◆ Problem description
Every line of the records below from the line with "energy of formation: -0.37 eV per atom" up to and including the line with "bulk modulus: 47 GPa" must be reproduced exactly, and no line outside that range.

◆ Data for this exercise
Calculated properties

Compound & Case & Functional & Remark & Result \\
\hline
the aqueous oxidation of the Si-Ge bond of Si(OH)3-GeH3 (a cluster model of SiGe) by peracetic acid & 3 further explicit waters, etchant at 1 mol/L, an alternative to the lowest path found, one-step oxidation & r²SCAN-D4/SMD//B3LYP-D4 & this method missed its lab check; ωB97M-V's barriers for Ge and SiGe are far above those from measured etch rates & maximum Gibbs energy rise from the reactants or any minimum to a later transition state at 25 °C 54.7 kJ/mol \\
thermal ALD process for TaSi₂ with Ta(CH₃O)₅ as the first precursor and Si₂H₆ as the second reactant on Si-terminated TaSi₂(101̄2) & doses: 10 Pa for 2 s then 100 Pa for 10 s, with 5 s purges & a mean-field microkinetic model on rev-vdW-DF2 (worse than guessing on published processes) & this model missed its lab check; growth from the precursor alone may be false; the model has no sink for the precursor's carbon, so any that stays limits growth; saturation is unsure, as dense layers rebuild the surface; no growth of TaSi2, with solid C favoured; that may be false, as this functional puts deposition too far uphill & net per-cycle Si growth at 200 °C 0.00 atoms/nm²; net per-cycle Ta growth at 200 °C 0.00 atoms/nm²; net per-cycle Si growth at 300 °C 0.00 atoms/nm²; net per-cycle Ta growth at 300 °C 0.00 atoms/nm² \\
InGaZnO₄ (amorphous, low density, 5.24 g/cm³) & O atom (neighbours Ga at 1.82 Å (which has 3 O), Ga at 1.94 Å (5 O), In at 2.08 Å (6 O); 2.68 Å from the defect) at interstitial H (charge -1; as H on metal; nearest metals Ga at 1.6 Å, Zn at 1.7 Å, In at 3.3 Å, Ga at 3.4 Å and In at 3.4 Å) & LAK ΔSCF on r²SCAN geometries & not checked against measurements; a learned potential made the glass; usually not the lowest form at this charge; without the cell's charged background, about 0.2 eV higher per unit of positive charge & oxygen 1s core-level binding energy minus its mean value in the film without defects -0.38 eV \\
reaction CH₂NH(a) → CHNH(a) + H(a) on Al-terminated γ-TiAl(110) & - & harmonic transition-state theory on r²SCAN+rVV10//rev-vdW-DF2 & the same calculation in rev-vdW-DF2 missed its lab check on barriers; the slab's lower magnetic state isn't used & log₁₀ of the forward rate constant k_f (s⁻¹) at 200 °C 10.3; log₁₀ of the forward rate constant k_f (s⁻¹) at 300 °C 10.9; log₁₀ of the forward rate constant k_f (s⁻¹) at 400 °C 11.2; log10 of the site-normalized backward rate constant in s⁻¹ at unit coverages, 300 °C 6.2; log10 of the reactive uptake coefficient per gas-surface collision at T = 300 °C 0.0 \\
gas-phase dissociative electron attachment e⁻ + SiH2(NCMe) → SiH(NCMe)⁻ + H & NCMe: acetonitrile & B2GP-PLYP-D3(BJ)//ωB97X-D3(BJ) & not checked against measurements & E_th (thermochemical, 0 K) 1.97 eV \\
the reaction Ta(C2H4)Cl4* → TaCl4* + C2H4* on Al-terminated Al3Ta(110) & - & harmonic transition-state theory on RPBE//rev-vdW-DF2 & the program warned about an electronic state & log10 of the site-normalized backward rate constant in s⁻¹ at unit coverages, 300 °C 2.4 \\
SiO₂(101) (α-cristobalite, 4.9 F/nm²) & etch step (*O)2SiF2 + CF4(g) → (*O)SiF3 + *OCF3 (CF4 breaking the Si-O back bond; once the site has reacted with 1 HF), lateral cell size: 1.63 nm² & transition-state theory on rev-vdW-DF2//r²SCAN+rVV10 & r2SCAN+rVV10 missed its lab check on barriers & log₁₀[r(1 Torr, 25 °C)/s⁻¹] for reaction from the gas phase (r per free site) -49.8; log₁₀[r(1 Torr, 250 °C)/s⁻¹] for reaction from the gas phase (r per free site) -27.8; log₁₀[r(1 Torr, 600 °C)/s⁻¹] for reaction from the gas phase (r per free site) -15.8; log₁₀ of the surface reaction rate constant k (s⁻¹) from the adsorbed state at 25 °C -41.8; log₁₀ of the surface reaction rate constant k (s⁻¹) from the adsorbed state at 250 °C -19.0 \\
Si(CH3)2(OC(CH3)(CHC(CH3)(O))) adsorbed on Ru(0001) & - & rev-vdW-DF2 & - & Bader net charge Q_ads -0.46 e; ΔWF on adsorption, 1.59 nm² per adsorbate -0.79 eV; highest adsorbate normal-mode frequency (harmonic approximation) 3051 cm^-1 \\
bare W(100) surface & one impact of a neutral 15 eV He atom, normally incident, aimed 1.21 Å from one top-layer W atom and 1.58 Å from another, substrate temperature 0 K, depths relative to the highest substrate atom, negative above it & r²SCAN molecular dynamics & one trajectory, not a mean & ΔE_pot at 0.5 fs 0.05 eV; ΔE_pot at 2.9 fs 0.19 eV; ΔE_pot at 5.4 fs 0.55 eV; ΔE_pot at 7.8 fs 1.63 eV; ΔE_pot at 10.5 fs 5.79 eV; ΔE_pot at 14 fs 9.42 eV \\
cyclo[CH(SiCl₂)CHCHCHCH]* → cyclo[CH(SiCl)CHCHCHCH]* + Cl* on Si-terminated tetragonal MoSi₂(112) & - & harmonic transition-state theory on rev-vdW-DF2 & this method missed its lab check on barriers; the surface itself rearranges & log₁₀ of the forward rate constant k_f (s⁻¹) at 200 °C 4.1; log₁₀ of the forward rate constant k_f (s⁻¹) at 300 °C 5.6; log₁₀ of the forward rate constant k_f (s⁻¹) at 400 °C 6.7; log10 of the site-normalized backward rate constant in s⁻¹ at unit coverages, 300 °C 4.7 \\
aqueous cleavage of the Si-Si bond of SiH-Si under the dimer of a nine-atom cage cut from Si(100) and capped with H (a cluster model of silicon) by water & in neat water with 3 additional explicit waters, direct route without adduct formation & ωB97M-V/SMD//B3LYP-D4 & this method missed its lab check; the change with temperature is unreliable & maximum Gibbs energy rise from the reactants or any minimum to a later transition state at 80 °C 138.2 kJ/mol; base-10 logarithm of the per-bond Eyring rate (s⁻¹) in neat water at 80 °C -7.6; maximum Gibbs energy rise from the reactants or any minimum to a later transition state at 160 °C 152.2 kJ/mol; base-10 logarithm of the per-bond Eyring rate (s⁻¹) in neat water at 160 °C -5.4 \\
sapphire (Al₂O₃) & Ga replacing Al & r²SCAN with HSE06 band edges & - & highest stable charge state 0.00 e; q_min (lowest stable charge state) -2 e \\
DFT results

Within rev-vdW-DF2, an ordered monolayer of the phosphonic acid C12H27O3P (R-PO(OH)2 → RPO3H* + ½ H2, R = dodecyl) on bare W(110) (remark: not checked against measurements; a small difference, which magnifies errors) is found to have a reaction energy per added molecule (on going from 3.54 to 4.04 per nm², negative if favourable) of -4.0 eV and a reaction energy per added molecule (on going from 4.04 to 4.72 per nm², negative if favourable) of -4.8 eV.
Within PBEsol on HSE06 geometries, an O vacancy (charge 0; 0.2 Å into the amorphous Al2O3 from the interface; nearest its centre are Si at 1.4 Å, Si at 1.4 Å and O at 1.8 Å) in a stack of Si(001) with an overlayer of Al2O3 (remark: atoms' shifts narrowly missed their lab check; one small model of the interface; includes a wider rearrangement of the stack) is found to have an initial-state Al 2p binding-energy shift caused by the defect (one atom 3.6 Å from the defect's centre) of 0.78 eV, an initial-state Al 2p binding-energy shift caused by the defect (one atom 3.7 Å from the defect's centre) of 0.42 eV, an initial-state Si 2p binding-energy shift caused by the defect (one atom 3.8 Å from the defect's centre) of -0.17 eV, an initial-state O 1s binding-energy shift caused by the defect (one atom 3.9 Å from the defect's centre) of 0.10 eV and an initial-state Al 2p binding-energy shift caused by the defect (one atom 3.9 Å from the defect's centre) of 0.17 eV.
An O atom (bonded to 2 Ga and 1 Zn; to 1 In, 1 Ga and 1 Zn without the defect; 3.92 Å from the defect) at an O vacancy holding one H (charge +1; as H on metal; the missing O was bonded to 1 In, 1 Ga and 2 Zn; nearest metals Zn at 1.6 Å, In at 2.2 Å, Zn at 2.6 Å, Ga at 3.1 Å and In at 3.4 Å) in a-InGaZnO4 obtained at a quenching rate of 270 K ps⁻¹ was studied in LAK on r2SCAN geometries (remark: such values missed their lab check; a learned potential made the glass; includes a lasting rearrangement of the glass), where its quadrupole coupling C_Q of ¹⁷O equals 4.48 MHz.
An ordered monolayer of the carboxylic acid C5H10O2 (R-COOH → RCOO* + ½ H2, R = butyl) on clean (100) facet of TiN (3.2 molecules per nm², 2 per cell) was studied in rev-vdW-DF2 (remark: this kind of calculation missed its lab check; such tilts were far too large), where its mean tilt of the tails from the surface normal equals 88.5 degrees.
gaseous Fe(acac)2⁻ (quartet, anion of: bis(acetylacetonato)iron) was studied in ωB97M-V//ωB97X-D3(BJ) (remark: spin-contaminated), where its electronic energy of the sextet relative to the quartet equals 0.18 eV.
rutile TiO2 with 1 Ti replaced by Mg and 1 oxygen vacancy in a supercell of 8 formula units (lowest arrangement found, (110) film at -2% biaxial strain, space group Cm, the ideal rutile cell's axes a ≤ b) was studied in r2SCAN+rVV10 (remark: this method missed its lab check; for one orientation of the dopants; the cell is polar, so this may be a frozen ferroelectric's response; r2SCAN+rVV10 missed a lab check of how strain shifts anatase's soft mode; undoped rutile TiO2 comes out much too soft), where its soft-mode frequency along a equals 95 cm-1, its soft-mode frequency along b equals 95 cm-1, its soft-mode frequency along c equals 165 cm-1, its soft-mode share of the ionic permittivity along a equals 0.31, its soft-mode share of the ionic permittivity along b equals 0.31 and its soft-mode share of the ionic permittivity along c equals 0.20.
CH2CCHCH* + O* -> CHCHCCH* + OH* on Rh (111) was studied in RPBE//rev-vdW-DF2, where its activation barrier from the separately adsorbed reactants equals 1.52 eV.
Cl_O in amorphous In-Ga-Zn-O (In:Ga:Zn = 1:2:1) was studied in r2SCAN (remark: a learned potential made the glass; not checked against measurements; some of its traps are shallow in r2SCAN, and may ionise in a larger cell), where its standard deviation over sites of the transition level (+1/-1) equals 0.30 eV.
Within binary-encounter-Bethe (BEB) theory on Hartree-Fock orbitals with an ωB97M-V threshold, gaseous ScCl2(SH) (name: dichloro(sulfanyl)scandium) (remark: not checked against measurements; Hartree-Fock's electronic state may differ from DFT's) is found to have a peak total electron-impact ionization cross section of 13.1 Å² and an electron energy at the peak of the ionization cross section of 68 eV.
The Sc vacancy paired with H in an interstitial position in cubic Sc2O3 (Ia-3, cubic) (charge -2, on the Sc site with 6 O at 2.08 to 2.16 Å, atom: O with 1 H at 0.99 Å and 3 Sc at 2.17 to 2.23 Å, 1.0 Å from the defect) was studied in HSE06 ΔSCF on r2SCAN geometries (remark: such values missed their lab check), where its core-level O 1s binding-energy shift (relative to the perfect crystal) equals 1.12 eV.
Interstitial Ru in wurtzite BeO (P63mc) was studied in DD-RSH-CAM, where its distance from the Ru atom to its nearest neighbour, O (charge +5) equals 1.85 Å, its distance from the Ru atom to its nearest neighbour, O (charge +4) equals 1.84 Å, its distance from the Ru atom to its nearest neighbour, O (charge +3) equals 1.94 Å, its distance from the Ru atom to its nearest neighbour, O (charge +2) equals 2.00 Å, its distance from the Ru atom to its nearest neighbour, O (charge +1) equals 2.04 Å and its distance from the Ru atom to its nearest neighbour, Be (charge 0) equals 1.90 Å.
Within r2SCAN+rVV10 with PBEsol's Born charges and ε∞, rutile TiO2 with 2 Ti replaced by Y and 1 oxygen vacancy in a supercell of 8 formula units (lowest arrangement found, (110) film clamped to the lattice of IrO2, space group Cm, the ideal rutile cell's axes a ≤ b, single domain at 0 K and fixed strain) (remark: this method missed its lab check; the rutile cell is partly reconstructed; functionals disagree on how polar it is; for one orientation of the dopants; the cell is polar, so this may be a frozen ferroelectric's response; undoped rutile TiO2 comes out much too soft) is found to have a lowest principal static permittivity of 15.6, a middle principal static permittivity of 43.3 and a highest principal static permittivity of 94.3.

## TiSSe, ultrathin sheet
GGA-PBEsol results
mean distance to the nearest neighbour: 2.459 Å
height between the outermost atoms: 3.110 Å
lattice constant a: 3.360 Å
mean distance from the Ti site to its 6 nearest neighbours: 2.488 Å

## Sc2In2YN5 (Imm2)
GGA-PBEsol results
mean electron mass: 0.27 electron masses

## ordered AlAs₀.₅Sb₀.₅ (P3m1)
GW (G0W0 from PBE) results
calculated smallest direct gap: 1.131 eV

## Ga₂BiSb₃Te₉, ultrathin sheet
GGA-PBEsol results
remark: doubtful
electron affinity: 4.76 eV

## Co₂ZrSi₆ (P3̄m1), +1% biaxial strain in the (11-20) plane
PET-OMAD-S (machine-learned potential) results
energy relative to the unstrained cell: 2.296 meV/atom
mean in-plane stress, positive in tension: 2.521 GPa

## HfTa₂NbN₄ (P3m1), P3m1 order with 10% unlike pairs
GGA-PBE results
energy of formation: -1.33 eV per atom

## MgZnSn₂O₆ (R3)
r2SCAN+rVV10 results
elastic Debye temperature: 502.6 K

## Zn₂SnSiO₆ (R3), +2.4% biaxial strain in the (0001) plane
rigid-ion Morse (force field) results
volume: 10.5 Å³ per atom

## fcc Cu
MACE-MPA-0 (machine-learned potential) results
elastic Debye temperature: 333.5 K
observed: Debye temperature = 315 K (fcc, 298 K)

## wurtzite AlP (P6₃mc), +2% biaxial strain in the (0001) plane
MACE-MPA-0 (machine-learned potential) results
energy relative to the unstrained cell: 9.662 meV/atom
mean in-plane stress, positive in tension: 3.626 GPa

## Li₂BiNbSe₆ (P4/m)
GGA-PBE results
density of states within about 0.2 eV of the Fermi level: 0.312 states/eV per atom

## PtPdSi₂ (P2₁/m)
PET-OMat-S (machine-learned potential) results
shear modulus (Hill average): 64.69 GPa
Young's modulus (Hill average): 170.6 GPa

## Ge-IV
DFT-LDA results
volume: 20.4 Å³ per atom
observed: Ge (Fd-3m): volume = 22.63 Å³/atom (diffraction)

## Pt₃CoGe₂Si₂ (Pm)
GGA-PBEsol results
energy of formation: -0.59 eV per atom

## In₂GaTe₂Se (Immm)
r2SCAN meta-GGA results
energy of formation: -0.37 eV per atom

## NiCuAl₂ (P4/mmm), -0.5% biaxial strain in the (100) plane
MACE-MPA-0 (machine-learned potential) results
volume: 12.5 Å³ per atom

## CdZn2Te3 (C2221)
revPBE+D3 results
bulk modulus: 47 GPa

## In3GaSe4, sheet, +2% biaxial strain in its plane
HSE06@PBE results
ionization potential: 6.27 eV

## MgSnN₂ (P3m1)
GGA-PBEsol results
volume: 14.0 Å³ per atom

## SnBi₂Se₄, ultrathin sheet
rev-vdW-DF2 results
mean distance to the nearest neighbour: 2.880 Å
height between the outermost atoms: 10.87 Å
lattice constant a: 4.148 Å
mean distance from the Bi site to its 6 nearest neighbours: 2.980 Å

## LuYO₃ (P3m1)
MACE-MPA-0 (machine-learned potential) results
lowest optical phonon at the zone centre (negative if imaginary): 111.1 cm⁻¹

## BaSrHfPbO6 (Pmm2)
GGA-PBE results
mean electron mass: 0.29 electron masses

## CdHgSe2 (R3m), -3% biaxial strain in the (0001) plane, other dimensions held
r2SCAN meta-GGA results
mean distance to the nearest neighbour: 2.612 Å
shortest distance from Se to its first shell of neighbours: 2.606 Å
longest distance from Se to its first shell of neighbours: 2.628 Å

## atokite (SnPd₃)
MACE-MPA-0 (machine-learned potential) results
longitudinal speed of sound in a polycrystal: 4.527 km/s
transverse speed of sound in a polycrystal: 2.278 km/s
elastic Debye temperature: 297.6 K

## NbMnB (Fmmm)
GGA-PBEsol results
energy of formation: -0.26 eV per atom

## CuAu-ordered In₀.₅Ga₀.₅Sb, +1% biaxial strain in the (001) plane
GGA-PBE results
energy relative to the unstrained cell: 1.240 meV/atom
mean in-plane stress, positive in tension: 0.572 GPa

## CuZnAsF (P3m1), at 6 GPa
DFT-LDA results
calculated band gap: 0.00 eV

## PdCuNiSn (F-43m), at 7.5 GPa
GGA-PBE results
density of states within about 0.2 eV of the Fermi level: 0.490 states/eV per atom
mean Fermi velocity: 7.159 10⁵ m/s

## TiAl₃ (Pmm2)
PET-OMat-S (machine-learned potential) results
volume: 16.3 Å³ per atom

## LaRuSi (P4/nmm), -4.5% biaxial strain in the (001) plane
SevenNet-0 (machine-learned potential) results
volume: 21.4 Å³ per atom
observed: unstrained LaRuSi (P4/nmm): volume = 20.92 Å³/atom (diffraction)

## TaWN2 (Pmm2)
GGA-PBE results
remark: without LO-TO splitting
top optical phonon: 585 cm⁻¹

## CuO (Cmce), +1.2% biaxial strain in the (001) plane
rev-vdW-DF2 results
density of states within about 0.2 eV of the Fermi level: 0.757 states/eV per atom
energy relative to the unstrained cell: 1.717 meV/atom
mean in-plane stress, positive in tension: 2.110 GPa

◆ Result of this task
energy of formation: -0.37 eV per atom

## NiCuAl₂ (P4/mmm), -0.5% biaxial strain in the (100) plane
MACE-MPA-0 (machine-learned potential) results
volume: 12.5 Å³ per atom

## CdZn2Te3 (C2221)
revPBE+D3 results
bulk modulus: 47 GPa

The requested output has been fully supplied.